__Problem details__. The response must contain every line from the records below that has "diffraction".

__Listed entries__.
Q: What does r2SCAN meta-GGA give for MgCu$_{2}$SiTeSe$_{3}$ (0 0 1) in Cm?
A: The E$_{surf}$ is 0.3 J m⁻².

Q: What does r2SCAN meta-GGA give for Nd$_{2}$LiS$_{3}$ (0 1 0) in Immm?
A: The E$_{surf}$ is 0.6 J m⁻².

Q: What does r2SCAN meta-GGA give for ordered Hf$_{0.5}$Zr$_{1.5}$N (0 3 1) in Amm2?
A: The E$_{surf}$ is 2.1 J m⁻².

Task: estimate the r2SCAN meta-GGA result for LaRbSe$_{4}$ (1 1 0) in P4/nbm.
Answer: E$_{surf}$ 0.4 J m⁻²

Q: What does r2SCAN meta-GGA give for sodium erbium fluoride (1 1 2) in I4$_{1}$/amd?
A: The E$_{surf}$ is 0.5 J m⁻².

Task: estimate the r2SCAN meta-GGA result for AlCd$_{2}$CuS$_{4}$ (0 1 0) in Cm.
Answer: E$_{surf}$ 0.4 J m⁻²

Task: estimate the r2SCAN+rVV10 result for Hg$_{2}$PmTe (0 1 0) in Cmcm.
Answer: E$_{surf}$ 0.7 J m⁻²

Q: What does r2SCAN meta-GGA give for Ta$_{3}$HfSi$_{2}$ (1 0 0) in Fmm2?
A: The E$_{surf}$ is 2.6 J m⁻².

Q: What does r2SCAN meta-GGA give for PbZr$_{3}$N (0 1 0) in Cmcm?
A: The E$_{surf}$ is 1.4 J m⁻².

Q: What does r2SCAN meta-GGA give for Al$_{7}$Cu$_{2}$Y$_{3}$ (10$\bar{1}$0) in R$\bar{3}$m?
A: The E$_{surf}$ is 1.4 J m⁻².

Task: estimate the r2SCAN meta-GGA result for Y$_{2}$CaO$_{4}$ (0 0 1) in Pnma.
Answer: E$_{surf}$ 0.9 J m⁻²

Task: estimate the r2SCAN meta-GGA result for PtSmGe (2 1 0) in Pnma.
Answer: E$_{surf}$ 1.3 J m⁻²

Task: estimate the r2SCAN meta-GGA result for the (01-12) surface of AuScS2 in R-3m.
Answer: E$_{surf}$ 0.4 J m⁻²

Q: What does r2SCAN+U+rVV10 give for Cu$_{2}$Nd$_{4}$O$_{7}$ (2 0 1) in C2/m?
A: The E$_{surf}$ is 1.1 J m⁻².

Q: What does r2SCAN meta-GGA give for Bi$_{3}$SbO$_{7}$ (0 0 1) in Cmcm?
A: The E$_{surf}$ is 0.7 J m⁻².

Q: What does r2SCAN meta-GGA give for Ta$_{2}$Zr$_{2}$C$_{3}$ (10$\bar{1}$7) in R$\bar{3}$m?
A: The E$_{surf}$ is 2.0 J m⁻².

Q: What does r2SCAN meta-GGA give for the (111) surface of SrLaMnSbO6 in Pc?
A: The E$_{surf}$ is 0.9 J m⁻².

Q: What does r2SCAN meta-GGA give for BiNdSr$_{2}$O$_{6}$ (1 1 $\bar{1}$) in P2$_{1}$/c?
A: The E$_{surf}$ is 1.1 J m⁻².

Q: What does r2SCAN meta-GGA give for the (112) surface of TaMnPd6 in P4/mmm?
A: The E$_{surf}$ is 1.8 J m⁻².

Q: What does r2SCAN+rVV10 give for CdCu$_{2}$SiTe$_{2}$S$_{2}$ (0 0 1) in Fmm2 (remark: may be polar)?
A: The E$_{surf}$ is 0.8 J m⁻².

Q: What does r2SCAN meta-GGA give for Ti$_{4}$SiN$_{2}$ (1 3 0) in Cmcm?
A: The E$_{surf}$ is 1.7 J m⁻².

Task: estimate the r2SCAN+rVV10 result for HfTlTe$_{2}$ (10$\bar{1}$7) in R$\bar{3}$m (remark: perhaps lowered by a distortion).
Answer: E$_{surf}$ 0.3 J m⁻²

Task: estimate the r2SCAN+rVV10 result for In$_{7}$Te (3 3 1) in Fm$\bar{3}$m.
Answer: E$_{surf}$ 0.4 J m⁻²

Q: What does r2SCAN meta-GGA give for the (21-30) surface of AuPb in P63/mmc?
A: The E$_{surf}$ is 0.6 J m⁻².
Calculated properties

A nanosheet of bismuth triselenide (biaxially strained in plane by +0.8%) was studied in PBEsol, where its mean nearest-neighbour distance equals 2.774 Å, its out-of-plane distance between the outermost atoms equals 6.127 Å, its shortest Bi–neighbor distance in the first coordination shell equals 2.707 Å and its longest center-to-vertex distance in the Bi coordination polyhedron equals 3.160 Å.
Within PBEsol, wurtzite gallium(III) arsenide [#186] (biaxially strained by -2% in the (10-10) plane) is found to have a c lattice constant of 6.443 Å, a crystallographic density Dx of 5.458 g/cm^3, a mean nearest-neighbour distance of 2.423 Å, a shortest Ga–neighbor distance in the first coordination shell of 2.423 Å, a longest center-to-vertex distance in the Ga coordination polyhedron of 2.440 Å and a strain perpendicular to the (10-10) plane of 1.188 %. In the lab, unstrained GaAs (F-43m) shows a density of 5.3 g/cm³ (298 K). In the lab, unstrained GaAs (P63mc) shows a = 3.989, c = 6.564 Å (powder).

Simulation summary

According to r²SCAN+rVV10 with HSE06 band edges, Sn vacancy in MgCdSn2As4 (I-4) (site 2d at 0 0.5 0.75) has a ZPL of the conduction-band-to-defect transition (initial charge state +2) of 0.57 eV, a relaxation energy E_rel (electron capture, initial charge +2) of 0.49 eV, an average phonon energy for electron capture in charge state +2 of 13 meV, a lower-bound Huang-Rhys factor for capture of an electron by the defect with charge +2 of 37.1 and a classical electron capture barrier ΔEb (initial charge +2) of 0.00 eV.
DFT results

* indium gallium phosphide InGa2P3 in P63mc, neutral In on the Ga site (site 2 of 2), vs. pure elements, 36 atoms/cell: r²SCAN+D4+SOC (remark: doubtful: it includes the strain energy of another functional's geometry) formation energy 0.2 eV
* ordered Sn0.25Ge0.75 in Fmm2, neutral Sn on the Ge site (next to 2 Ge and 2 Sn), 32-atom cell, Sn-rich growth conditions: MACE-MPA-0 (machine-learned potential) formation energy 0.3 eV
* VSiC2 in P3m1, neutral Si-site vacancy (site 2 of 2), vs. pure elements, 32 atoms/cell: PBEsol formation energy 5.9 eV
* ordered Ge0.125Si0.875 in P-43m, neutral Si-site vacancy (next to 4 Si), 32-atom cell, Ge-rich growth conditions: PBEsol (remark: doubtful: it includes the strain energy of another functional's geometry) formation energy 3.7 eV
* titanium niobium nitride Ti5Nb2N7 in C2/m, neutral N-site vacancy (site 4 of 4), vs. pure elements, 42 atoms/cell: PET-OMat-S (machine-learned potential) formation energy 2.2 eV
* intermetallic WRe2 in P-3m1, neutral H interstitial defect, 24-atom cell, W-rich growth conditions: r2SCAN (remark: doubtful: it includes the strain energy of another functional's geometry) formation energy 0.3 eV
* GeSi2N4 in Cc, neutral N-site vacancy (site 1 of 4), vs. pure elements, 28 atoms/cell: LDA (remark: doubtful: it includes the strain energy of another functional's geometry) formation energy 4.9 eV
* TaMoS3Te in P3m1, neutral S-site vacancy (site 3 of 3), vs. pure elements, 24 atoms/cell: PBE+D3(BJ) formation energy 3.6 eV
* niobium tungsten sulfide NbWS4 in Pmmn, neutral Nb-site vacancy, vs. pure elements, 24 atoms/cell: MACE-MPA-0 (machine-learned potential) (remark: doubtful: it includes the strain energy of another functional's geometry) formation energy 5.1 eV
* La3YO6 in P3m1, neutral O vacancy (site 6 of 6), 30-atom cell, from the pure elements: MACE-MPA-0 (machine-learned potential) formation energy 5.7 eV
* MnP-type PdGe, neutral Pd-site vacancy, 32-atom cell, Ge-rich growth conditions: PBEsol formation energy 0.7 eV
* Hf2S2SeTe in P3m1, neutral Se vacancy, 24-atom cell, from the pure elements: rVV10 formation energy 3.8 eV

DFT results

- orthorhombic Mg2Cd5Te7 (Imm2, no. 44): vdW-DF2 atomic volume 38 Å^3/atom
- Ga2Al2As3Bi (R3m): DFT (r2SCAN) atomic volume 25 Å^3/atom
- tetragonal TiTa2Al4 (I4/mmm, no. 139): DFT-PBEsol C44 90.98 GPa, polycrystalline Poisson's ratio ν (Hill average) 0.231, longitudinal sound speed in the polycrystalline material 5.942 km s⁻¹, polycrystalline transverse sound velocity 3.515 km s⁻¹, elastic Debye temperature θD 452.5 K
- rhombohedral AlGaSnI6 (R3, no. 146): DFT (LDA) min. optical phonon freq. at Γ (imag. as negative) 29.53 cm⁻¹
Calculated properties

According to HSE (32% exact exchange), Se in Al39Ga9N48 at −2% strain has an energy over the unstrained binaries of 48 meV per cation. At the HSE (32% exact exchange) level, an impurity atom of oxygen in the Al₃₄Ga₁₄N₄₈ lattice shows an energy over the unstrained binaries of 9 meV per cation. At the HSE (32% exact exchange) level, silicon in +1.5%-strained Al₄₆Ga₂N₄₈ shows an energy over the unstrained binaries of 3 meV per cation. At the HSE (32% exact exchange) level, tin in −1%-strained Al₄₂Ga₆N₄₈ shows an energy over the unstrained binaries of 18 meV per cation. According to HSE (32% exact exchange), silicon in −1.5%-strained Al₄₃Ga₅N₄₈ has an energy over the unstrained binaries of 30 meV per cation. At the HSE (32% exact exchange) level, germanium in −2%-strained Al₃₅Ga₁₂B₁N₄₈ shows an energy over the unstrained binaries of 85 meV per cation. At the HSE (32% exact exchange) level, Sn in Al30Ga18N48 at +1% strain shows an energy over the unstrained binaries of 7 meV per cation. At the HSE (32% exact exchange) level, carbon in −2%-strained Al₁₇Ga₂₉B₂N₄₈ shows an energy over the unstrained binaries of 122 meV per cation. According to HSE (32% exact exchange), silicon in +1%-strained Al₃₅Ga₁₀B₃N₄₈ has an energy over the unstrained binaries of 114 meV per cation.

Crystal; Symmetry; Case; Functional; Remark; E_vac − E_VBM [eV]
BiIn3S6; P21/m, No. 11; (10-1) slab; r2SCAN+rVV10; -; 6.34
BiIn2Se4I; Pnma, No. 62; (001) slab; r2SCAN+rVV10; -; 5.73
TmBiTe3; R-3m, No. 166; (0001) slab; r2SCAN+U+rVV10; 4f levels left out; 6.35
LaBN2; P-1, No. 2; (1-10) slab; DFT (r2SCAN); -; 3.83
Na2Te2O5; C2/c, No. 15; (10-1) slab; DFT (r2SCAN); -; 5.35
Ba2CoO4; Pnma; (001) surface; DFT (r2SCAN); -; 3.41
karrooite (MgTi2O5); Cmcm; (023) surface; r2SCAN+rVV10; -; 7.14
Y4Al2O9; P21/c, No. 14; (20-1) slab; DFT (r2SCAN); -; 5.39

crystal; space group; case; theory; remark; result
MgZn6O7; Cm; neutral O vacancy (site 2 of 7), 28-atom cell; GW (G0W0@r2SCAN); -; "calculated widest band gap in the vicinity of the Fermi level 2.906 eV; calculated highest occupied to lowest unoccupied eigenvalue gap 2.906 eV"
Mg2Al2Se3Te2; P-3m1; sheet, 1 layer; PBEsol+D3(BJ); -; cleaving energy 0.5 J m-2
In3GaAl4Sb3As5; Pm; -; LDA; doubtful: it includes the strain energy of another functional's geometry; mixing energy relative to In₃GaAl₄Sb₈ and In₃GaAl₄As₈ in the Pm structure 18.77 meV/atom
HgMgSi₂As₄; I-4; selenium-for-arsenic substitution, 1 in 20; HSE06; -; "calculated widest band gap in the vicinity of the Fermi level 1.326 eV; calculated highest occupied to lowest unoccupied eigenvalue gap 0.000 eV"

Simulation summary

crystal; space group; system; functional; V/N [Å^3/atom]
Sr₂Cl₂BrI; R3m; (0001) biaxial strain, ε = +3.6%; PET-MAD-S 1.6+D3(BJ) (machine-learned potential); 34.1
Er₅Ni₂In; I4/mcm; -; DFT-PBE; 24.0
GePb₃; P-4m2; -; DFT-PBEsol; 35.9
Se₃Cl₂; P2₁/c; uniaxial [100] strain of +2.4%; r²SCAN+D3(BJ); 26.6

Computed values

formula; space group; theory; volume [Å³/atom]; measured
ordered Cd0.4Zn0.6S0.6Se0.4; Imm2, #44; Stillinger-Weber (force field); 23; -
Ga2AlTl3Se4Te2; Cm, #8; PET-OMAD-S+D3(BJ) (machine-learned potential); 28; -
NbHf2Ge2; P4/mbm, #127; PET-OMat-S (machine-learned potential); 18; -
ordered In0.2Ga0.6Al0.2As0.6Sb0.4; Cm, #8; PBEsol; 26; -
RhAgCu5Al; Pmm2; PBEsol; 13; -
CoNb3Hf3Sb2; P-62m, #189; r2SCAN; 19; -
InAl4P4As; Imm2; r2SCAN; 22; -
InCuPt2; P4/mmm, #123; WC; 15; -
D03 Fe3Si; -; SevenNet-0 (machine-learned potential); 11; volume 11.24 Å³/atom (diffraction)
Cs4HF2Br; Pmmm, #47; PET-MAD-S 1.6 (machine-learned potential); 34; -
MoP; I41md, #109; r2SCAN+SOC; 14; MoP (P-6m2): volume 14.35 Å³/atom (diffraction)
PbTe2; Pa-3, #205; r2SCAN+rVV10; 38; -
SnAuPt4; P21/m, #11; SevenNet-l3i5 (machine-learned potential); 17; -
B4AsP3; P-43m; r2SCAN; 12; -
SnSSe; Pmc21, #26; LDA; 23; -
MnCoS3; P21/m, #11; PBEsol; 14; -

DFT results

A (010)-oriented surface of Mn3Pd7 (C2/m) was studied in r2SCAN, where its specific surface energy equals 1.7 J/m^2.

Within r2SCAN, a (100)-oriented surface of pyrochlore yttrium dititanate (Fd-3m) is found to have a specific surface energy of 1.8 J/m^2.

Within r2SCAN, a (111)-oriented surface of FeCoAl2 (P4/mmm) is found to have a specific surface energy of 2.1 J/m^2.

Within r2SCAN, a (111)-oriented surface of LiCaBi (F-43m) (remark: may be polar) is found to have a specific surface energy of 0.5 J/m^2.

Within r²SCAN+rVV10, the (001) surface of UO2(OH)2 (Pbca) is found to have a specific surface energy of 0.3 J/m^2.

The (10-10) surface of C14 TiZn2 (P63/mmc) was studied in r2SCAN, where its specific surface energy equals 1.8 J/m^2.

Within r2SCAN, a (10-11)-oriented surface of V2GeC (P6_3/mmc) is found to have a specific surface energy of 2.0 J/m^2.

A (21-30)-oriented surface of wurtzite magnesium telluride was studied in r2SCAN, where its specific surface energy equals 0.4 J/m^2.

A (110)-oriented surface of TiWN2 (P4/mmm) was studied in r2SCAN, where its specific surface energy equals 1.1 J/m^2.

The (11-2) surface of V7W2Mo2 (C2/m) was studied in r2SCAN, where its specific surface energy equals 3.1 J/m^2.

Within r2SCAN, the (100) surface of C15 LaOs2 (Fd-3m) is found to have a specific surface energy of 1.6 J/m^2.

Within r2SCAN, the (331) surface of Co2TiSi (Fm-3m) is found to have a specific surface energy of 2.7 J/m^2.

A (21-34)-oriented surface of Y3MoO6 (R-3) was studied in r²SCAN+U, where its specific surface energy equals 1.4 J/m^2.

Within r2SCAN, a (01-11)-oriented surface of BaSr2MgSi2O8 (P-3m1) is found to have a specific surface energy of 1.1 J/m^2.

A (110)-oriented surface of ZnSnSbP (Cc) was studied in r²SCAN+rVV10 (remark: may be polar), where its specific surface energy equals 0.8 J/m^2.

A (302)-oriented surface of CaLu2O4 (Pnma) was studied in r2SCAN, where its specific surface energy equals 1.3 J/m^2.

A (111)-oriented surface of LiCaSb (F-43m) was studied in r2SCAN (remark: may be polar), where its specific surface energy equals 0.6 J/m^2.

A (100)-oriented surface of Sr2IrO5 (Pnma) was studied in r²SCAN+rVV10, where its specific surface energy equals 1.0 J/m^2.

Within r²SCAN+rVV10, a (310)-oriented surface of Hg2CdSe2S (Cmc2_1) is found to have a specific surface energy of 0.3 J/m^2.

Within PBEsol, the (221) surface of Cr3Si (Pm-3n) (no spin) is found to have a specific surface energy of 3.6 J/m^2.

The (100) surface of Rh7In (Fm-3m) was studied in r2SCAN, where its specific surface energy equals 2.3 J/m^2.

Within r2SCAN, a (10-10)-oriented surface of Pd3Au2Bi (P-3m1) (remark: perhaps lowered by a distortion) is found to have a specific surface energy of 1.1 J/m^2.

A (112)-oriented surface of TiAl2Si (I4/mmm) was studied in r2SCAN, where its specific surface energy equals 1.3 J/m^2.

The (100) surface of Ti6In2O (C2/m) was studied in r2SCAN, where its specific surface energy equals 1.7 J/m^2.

__Expected answer__.
D03 Fe3Si; -; SevenNet-0 (machine-learned potential); 11; volume 11.24 Å³/atom (diffraction)
MoP; I41md, #109; r2SCAN+SOC; 14; MoP (P-6m2): volume 14.35 Å³/atom (diffraction)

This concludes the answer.